Microstructure of burnt steel

[porkchop]

Hi everyone, I thought I'd use this post to introduce myself. I started smithing about three months ago. As I began messing around, I quickly found out what the term "burnt iron" was. 

 

I work in the lab of a grey/ductile iron casting foundry in NEPA, under a fantastic and very experienced metallurgist. He has been helping me along throughout my progress, but with my question concerning burnt iron, he couldn't help (he had never heard the term). 

 

So last weekend, while working in the forge, I purposely burnt the end of a rod, bringing it to its liquidius temp (honestly didn't think I could do that). I cut two pieces: one burnt and one untouched. The microstructure of the untouched steel shows constant grain boundaries, while the other was disturbed, air-quenched, changing it to martensite and/or bainite, depending on the layer. Basically, as far as I could understand, the force of oxygen combined with the carbon, which cause a loss therein, disrupting the grain boundaries. 

 

I am far from a metallurgist, just a lab rat. If you guys have any further input, I'd really appreciate..correct me if I'm wrong. 

 

Burnt

   

 

Untouched 

 

I also ran a 1/2 gram sample in out Leco carbon and sulfur analyzer, and found that the untouched steel contained .326% carbon, and .125% carbon burnt. 

 

This forum is great, and I hope to learn/contribute more. 

[Rich Hale]

Nice post and pics,,,,,I am old school and never was curious about internals of burnt steel,,,,,Thanks,

[Nobody Special]

Like the post, like the pics. Maybe wrong, but thought steel ran from .5 to 2% carbon, wouldn't .326 be wrought iron?

[porkchop]

As far as I know, the most mild steel starts at .3%. Wrought contains the lowest, starting at about .1%. I am going to run three samples of both again on Monday immediately after a standard to obtain an average. A larger piece will be run on our spectrometer for a more accurate understanding. 

 

I am not an expert on steel. I came out of nowhere in this business, so I still have much to learn. 

[Woody]

Like the post, like the pics. Maybe wrong, but thought steel ran from .5 to 2% carbon, wouldn't .326 be wrought iron?

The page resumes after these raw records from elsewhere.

Task: estimate the SCAN result for PtMn [P4/mmm] (+2.25% biaxial strain in the (110) plane, other dimensions held).
Answer: magnetic moment 0.00 Bohr magnetons per atom

Task: estimate the LAK result for Mn2CoGa [F-43m] (+1.6% biaxial strain in the (111) plane).
Answer: magnetic moment 2.01 Bohr magnetons per atom
Measurements on unstrained Mn2CoGa (F-43m) find a saturation moment per atom of 0.5125 μB (polycrystal, 5 K, SQUID VSM magnetisation).

Task: estimate the GGA-PBEsol result for Hf2MnVPt4 [Cmmm] (remark: doubtful).
Answer: magnetic moment 0.24 Bohr magnetons per atom

Task: estimate the HSE06 hybrid DFT result for Zr3MnO [Pm-3m] (-1% uniaxial strain along [110]).
Answer: magnetic moment 0.64 Bohr magnetons per atom

Task: estimate the r2SCAN+SOC result for ErCoAg [Imma] (on the lattice of ErCoZn).
Answer: magnetic moment 1.21 Bohr magnetons per atom

Task: estimate the MS0 result for FeF4 [Cmmm] (-0.75% uniaxial strain along [100]) (remark: not the ground state).
Answer: magnetic moment 0.00 Bohr magnetons per atom

Q: What does r2SCAN meta-GGA give for Nb5Fe [P4/mmm] (+1.6% biaxial strain in the (001) plane, other dimensions held)?
A: The magnetic moment is 0.11 Bohr magnetons per atom.

Task: estimate the GGA-PBEsol result for Ba2LaRuO6 [R-3] (+1% uniaxial strain along [0001]) (remark: not the ground state).
Answer: magnetic moment 0.30 Bohr magnetons per atom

r2SCAN run on Mo6VNb (Amm2, No. 38) finished: volume = 16 A^3/atom
r2SCAN run on Sn4Cu3PtCa2 (P-4m2, No. 115) finished: volume = 21 A^3/atom
r2SCAN+rVV10 run on PtAg2NaCl8 (P2/m, No. 10) finished: volume = 23 A^3/atom
r2SCAN run on AlGaBa (P4/nmm, No. 129) finished: volume = 28 A^3/atom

With r2SCAN, we obtain for tetragonal ScNi9Zn2 (P4/mmm) a nearest-neighbour Ni–Ni distance of 2.47 angstrom, a shortest Ni–Zn distance of 2.48 angstrom and a shortest Sc–Ni distance of 2.55 angstrom.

First-principles data

Within HSE06 hybrid DFT, Si in an interstitial position in ZnTe (space group F-43m) (remark: the guest may have taken a host atom's site) is found to have a Si–Zn nearest-neighbour bond length for charge -2 of 2.29 Å.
dhcp Ag, +1.5% uniaxial deformation along [1-100], cell otherwise fixed; DFT (PBE); density of states N(E) averaged over approximately E_F ± 0.2 eV: 0.274 states/eV per atom; average electron speed at the Fermi level: 13.53 10⁵ m/s
cubic FeO (#225), under biaxial strain of +1% in the (001) plane, other dimensions fixed; DFT (PBEsol); total magnetic moment per atom: 2.00 μ_B/atom
orthorhombic NbTaO5 (#65); DFT (PBEsol); calculated minimum direct band gap: 1.290 eV
body-centered tetragonal In, pressure: 1 GPa; DFT (PBE); density of states N(E) averaged over approximately E_F ± 0.2 eV: 0.462 states/eV per atom; average electron speed at the Fermi level: 14.61 10⁵ m/s; Drude plasma energy ħω_p averaged over directions: 10.29 eV; free-carrier plasma energy in the ab plane: 10.40 eV; Drude plasma energy ħω_p along the c axis: 10.05 eV; direction-averaged ρλ: 7.309 10⁻¹⁶ Ω m² [observed: In (I4/mmm) at ambient pressure: plasma energy 10.9 eV (unrestricted Drude plus two-Lorentz fit)]
cubic PbAuYMg (#216); PET-OMat-S (machine-learned potential); longitudinal wave speed c_L in a polycrystal: 3.128 km/s; transverse sound velocity v_t of the polycrystalline aggregate: 1.360 km/s; Θ_D (elastic): 159.3 K
orthorhombic BiSeI (#62), fixed BiSI cell; r²SCAN+rVV10; CBM effective mass: 0.28 m₀
hexagonal WS2 (#194); hybrid DFT (HSE06); calculated energy band gap: 1.42 eV [observed: band gap 1.35 eV (2H, single crystal, 300 K, indirect, optical absorption)]
rhombohedral Sn3SiO8 (#148), [11-20] axis strained uniaxially by +1%; MACE-MPA-0 (machine-learned potential); E_strained − E_unstrained: 0.983 meV per atom; σ_uniaxial (tensile > 0): 3.019 GPa
tetragonal Zn2CdS3 (#119), (001)-plane biaxial strain: +1%; PBE+D3(BJ); E_strained − E_unstrained: 0.955 meV per atom; mean biaxial stress (tension positive): 0.668 GPa
trigonal Bi2AlGa (#156); DFT (PBEsol); bulk elastic modulus: 43 GPa
LaYCu2Sb4 (P4mm), -2.4% uniaxial strain along [100]; MACE-MPA-0 (machine-learned potential); E_strained − E_unstrained: 3.791 meV per atom; σ_uniaxial (tensile > 0): -2.098 GPa
MoP (P-6m2); DFT (PBE); volume: 14.6 A^3/atom [observed: volume 14.35 Å³/atom (diffraction)]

Wrought iron has little or no carbon, .326 would be a low carbon steel.

[tzonoqua]

Very interesting!! Thanks, I love those microscopic images!

[Frosty]

Welcome aboard, glad to have you Porkchop.

 

0.326% is 32.6 points of carbon and about mid range of low carbon/mild steel. The burnt being around 12 points is close to wrought for carbon content. All it really needs now is some silica.

 

I'm thinking you'll be able to settle some questions we've had for a long time. It's GOOD to have a lab rat on board! REALLY GOOD!

 

Frosty The Lucky.

[John McPherson]

Very low carbon steel is used for deep drawing, like lawn mower decks and oil drums, and would be designated 1008 or 1010. Eight points of carbon would be .08% by weight.  Barely noticeable hardening even with extreme quenches. It costs extra because you have to get the extra carbon and tramp elements OUT of a scrap melt. But its use means less wear and tear on forming dies, and better complex shapes can be produced without stretches or tears.

 

Ordinary low carbon steel is 1018 or 1020. It is what we used to be able to get in architectural shapes before A36 became the standard, and why old-timers would say that you could not harden mild steel into tools.

 

A36 is like Roach Coach dining, don't ask what is in the food at a construction site lunch truck, it's cheap and filling, if not nutritious.

[porkchop]

Frosty, I'd be more than happy to contribute. If there is nothing I can answer, I'd be more than happy to present the question to my boss. He is nearing the end of his career, and loves the fact that someone is actually interested, instead of just going through the motions, so he is eager to share his knowledge, and lights up each time I ask him a question. 

 

**Not to add to his merits, but he was a Bethlehem steel metallurgist until the very end.

[MOblacksmith0530]

Nice to have you Porkchop and bleed every bit of knowledge from him you can for all of us.

[Timothy Miller]

As far as I know, the most mild steel starts at .3%. Wrought contains the lowest, starting at about .1%. I am going to run three samples of both again on Monday immediately after a standard to obtain an average. A larger piece will be run on our spectrometer for a more accurate understanding. 

 

I am not an expert on steel. I came out of nowhere in this business, so I still have much to learn. 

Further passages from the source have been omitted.